Dissertation Project: “Public Opinion Dynamics around the Illegal Co-optation of Power by Narco-linked Candidates and Organizations”
Why do citizens support candidates with links to drug trafficking? And, in turn, how does this illicit economy shape citizens’ political attitudes? Drawing on theories of voting behavior and accountability, as well as research on illicit economies, I argue that voters willingly support narco-linked candidates when they perceive that the benefits of drug trafficking organizations (DTOs) –particularly, economic and security goods– outweigh the costs. Moreover, these extra-legal actors can also (re)define citizens’ beliefs. I argue that, on the one hand, the rise in illegal economic revenues from the cocaine trade increases citizens’ support for the local government in high drug trafficking areas, which in turn hinders accountability due to the (illegal) economic dependence. On the other hand, given that these criminal organizations need structures, clear chains of command, and secrecy to keep business as usual, I contend that living in areas of known DTOs’ presence makes citizens more accustomed to vertical authority structures, leading to lower support for democracy and trust in elections.

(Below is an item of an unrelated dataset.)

r2SCAN run on TaAs2 in C2/m finished: root-mean-square displacement of Ta along one axis at 298 K = 0.052 Å, root-mean-square displacement of As along one axis at 298 K = 0.063 Å
r2SCAN run on Zr2Li6O7 in C2/c, No. 15 finished: vibrational free energy F_vib at T = 50 K = 69 meV atom⁻¹, vibrational free energy F_vib at T = 100 K = 68 meV atom⁻¹, vibrational free energy F_vib at T = 200 K = 61 meV atom⁻¹, vibrational free energy F_vib at T = 298 K = 47 meV atom⁻¹, vibrational free energy F_vib at T = 600 K = -31 meV atom⁻¹, vibrational free energy F_vib at T = 1000 K = -190 meV atom⁻¹
r2SCAN + spin-orbit coupling run on Ga2AgAsSe2 in I-4m2, No. 119, hole transport (remark: The undoped crystal's own electrons and holes change the coefficient by 10 μV/K or more up to 10¹⁹ per cm³ at 600 K and up to 10¹⁹ at 900 K, and the second set's often at heavier doping and lower temperature too. Those values, of which some even have their sign reversed, hang on the gap, and on giving electrons and holes the same relaxation time. r2SCAN usually makes a gap too narrow. HSE06 gives these bands a gap of 0.84 eV) finished: maximum S²σ/τ at 300 K for abs(S) ≥ 100 μV/K = 9.5 ×10¹⁰ W/(m K² s)
HSE06 + spin-orbit coupling run on n = 2 Ruddlesden–Popper Hf2Ba3S7 finished: intrinsic Seebeck coefficient at 900 K with DOS scattering = -854 μV/K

I test this theory through a mixed-method approach, primarily focused on the Peruvian case given the comparatively low levels of narco-violence. This context better allows us to assess the effect of the illegal activity, since local dynamics are not defined by striking levels of criminal violence, but rather by the illicit nature of this economy. Through online experiments, I first find that individuals are more likely to support a narco-linked candidate when this illicit economy provides security side benefits, as well as when they hold normative views that justify this illicit activity. Further, an in-depth case study of the Monzón Valley shows citizens’ ambivalent discourse about drug trafficking, and high support for the then-mayor, who was allegedly involved in drug trafficking and terrorism. High popular support is associated with a positive narco-economy and significant social dependence on it. Using nationally representative survey data, combined with underused subnational data on coca prices, eradication, and production data from UNODC from Peru, Bolivia, and Colombia, I find that an increase in coca leaf prices leads to higher support for the local government. Finally, using survey data, which I will complement with qualitative evidence from direct observation and focus groups with ordinary citizens in Peru, I demonstrate that citizens’ awareness of DTOs’ presence in neighborhoods is associated with lower levels of support for democracy.